▶ Passage to read
────────────────
Let Them Eat Cake: Single Moms, Estranged Fathers, and Financial Aid Policies that Totally Miss the Point

Let Them Eat Cake: Single Moms, Estranged Fathers, and Financial Aid Policies that Totally Miss the Point

Web Editor

Chelsey Legge  (2L, JD/MSW)

Applying for financial aid is never fun. You have to fill out a huge form, collect a bunch of documents, and wait months for an assessment. Throughout the application process, you’re forcefully reminded of just how expensive this degree is and how much debt you’re taking onrealities you’re otherwise happy to stuff inside a little box and shove back into the darkest corner of your subconscious. (Or maybe that’s just me.) For some applicants, however, applying to financial aid is more than tedious: it’s also deeply uncomfortable. That was my experience.

I decided to get the application out of the way early this summer, and I submitted my form in mid-July. A few days later, the Financial Aid Office got in touch with me to ask about some “missing documents” from my application. They needed my final summer paystub (I was still working) and my parents’ income tax notices of assessment. I felt a pit settle at the bottom of my stomach. Oh, I thought. This again?

Allow me to explain. When I applied for financial aid as an incoming 1L, I assumed the Faculty’s financial aid application would be similar to the OSAP application. For those of you unfamiliar with OSAP, parental income information is only required from a student’s custodial parent. My parents divorced when I was thirteen and my mother has had sole custody of me, and my younger brother, since then. This meant that throughout my undergraduate degree, I only ever had to report my mother’s income to OSAP. Now that I’ve been out of high school for more than four years, I don’t even have to report hers anymore.

As many of you know, financial aid at U of T Law works a little differently. The school requires both parents’ income tax notices of assessment, and it deems a certain amount of parental contribution regardless of actual contribution (see: page sixteen of the Financial Aid Policies and Procedures Booklet, (2c) “Deemed Family Support”). The only real exception is if you have a spouse or partner, in which case you submit their income tax information instead.

As an incoming 1L, I found this all quite confusing and emailed the Financial Aid Office to clarify. I wrote something like, “My parents are divorced, I rarely see or speak to my father, and, to my knowledge, he’s unemployed. Do I really have to submit his notice of assessment as well?” Their reply was an unequivocal, “Yes.” So, insecure and fearful of rocking the boat, I asked my mom to get in touch with my father to ask him for his notice of assessment. He emailed it to me a few weeks later, I submitted it to Financial Aid, and I put the whole ordeal out of my mind.

I spent my 2L year as a full-time student of the School of Public Policy & Governance, so I wasn’t eligible for financial aid from the law school. Interestingly, the Financial Aid program through the School of Graduate Studies doesn’t ask for parental income information.

But back to this summer: I’m an incoming 3L and the Financial Aid Office has just asked me to submit my father’s tax information. Fortunately, I’m more assertive than I was two years ago. I responded:

I am not in touch with my father, but his girlfriend informed me that he has not nor is he planning to file his 2016 taxes. I’m not certain what he would file anyway, since to my knowledge he has not earned any taxable income since 2014. If it is imperative that you include an estranged parent’s tax information in my financial aid assessment, then I suggest you use his tax return I submitted with my first financial aid application, for the 2015-16 school year.
────────────────
Using the article on financial aid and estranged parents, answer these short questions.
(a) In what part of which month did the writer submit the financial aid form this summer?
(b) How old was the writer when the parents divorced?
(c) Which school year was the writer's first financial aid application for?
────────────────
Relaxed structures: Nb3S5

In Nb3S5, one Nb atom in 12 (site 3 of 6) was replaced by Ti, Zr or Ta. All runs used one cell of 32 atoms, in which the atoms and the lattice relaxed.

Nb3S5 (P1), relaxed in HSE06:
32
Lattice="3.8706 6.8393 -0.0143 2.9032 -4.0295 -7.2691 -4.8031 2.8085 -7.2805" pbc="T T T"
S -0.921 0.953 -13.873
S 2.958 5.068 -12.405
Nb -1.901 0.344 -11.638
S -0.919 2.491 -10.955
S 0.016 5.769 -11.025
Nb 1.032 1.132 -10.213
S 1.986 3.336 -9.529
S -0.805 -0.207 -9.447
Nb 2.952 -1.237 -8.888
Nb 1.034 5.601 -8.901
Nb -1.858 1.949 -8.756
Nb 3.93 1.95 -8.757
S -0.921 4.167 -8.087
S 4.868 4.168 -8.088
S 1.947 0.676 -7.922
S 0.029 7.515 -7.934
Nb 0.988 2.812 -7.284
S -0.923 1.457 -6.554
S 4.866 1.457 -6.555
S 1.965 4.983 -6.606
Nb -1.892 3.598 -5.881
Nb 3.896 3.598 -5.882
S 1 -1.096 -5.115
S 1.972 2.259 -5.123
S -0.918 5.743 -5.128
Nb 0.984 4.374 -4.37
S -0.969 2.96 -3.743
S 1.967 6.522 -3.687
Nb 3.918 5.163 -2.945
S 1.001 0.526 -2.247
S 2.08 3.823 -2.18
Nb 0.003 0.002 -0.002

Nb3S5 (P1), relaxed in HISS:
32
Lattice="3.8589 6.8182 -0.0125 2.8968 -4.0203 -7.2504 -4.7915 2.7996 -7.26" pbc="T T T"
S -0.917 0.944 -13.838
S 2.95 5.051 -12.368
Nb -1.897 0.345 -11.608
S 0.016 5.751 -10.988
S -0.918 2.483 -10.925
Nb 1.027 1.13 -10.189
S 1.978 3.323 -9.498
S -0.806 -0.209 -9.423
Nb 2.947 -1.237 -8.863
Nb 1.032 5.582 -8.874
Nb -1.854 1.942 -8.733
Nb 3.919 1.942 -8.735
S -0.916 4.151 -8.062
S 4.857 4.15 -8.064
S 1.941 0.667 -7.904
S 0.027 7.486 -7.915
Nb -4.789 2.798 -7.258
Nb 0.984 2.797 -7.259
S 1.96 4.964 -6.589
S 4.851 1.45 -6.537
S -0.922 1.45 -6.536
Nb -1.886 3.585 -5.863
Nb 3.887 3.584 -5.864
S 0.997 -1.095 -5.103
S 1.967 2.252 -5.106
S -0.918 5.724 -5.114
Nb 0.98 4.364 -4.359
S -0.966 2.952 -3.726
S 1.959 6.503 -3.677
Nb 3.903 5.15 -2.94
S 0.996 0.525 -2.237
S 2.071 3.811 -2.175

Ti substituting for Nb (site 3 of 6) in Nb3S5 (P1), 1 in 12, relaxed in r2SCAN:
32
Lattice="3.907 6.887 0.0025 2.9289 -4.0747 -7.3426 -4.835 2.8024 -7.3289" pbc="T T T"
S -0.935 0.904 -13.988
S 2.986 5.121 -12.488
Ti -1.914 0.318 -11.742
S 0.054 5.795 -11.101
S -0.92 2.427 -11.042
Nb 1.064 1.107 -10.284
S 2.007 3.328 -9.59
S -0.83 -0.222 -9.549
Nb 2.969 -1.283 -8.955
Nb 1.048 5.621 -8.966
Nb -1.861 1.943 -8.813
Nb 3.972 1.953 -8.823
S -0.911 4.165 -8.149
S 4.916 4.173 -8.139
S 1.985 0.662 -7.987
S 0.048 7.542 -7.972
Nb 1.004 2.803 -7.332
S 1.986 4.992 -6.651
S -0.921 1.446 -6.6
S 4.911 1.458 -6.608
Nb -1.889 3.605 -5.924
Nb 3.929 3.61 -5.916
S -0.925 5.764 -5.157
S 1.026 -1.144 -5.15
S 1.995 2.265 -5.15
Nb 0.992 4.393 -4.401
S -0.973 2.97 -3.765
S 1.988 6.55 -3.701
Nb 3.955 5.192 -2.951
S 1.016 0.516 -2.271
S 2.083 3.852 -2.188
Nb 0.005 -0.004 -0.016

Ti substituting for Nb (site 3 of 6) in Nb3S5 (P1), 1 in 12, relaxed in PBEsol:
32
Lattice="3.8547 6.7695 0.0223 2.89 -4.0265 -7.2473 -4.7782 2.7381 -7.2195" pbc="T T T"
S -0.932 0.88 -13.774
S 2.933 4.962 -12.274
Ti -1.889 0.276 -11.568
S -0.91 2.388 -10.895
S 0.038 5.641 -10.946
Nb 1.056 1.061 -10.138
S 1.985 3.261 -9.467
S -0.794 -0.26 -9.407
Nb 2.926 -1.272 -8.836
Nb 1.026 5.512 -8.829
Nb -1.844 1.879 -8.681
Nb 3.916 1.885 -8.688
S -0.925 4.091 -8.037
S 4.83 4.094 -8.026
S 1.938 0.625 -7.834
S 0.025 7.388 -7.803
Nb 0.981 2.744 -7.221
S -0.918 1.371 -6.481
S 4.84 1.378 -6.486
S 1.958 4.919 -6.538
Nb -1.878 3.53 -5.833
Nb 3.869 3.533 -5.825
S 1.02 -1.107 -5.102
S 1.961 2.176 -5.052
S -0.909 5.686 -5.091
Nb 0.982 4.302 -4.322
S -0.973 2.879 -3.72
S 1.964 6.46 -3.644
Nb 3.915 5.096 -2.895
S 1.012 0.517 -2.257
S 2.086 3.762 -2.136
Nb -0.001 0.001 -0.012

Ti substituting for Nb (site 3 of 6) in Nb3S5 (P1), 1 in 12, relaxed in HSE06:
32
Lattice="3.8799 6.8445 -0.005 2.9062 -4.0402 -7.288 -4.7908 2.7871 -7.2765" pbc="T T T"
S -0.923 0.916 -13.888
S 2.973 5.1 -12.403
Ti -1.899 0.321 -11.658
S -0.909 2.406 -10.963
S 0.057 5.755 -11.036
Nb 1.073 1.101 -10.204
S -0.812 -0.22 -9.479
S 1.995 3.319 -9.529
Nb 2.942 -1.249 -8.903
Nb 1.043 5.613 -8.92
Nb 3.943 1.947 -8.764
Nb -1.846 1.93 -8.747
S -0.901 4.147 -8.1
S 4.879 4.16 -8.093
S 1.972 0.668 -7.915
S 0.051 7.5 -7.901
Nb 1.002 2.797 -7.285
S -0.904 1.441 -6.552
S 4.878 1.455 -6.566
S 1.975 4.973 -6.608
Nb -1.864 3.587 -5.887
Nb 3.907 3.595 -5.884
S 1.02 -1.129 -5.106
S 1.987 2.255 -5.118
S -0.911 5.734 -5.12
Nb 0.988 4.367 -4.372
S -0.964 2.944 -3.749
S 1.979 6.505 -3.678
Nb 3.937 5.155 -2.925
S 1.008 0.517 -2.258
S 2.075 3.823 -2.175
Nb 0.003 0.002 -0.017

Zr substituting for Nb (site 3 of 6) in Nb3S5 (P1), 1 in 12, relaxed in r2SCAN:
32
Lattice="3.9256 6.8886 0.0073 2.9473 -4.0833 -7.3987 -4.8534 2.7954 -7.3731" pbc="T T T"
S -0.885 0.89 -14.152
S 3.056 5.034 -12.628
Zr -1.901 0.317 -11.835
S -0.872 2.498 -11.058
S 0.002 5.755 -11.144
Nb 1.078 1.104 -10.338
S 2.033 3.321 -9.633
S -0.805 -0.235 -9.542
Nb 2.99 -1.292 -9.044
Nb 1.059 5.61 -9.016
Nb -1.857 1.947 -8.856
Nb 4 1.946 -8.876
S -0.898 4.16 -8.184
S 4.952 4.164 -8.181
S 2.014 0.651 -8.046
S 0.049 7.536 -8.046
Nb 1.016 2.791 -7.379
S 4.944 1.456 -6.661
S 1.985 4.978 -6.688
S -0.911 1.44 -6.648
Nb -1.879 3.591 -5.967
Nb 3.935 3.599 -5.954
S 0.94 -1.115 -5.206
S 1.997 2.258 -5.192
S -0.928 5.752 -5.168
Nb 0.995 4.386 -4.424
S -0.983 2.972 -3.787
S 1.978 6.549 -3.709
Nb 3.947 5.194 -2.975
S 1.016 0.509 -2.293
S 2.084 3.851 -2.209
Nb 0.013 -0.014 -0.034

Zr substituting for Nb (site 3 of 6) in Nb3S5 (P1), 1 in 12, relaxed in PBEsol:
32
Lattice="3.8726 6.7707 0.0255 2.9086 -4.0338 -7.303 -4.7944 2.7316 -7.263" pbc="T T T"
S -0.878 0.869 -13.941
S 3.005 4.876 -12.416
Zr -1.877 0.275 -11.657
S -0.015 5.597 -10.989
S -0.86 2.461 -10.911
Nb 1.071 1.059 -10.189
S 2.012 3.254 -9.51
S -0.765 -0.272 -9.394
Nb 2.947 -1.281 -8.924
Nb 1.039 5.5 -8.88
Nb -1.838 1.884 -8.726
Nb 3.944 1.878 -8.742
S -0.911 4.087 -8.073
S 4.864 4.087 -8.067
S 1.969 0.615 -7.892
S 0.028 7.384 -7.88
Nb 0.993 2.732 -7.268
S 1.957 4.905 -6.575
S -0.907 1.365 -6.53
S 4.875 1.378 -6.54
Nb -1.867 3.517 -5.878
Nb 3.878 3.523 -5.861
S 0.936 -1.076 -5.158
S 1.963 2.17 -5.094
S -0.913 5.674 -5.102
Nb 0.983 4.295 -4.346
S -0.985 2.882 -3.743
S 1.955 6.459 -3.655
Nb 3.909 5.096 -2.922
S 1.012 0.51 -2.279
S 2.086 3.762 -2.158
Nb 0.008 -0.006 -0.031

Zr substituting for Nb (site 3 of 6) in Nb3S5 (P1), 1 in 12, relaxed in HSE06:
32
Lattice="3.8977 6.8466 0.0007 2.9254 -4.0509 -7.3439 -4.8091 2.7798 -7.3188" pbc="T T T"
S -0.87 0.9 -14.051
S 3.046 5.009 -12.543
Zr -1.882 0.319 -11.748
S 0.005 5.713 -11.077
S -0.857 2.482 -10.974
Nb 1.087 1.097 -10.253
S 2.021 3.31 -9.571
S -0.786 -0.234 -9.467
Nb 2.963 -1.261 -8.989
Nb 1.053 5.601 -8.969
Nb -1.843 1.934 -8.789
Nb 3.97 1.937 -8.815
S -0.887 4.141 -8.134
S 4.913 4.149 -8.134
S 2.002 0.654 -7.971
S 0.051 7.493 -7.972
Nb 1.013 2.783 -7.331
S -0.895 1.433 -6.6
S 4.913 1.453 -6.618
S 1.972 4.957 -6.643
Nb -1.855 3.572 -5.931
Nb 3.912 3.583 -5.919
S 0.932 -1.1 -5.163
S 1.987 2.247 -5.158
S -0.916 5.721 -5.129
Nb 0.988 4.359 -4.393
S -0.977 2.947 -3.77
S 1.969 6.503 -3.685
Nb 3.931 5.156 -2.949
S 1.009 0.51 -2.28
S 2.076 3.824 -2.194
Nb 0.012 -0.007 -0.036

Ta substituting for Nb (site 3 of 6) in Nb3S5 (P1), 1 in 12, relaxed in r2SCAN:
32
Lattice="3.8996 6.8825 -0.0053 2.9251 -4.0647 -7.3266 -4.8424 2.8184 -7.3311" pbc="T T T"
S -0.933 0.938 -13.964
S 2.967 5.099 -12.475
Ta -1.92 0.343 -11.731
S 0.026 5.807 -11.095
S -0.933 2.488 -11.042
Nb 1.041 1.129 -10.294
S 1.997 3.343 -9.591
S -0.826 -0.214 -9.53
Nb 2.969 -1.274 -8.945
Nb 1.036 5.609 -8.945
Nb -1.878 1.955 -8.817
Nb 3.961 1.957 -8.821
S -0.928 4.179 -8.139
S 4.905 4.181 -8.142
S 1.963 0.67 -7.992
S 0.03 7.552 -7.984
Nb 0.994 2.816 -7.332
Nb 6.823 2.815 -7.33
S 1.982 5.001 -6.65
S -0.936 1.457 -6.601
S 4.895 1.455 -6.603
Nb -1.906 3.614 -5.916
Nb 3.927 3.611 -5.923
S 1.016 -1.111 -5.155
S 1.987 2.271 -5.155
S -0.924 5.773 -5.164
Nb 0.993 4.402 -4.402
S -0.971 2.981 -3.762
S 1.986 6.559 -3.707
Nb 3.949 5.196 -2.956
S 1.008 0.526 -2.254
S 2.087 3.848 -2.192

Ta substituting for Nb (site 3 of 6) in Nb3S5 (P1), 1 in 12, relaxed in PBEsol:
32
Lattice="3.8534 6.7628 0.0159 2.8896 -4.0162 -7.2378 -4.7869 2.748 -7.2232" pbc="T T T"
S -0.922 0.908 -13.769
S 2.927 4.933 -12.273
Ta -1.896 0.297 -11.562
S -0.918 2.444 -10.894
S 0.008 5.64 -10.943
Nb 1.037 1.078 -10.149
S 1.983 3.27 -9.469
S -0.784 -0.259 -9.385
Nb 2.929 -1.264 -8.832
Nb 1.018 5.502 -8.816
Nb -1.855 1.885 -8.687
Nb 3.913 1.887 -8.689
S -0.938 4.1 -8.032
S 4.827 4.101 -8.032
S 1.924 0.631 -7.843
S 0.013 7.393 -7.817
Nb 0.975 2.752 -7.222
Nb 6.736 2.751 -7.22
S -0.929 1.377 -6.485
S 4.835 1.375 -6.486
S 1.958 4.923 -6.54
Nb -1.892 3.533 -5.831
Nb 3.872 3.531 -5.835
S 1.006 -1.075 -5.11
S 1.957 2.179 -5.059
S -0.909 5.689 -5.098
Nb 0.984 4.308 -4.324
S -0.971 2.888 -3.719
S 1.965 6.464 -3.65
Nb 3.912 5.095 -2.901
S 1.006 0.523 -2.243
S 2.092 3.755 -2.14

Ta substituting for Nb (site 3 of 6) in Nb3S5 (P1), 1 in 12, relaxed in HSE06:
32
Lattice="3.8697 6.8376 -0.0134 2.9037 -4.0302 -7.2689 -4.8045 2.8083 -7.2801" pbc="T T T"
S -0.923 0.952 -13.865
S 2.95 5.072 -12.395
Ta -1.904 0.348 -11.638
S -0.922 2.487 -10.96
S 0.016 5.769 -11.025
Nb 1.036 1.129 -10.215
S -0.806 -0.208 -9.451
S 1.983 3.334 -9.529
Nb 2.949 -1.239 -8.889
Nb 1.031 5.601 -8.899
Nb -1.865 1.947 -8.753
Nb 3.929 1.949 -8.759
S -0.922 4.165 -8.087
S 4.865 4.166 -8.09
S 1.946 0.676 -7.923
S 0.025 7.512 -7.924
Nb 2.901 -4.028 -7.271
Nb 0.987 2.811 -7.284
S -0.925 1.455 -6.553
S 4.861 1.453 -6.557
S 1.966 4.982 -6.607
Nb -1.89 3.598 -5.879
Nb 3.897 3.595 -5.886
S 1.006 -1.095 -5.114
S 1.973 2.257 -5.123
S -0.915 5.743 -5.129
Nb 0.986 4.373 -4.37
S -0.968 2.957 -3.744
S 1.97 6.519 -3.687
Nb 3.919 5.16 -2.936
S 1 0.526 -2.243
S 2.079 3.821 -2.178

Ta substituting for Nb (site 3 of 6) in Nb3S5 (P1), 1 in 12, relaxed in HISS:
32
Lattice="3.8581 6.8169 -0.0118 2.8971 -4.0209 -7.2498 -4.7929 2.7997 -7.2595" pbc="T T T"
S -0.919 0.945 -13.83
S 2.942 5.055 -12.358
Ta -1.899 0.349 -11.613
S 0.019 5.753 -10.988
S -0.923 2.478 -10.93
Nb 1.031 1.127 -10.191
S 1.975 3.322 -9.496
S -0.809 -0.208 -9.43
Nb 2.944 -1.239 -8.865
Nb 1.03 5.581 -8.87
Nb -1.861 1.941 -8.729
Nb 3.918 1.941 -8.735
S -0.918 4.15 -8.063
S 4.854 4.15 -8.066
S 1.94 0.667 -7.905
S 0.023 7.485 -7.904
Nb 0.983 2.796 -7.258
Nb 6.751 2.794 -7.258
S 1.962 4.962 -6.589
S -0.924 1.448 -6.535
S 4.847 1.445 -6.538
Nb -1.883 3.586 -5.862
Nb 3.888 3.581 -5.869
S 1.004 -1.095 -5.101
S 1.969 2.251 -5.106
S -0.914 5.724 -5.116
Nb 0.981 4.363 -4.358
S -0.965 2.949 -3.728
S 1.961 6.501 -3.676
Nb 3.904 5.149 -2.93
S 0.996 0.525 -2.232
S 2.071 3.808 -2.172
────────────────
▶ Task answer
(a) Mid-July
(b) Thirteen
(c) 2015-16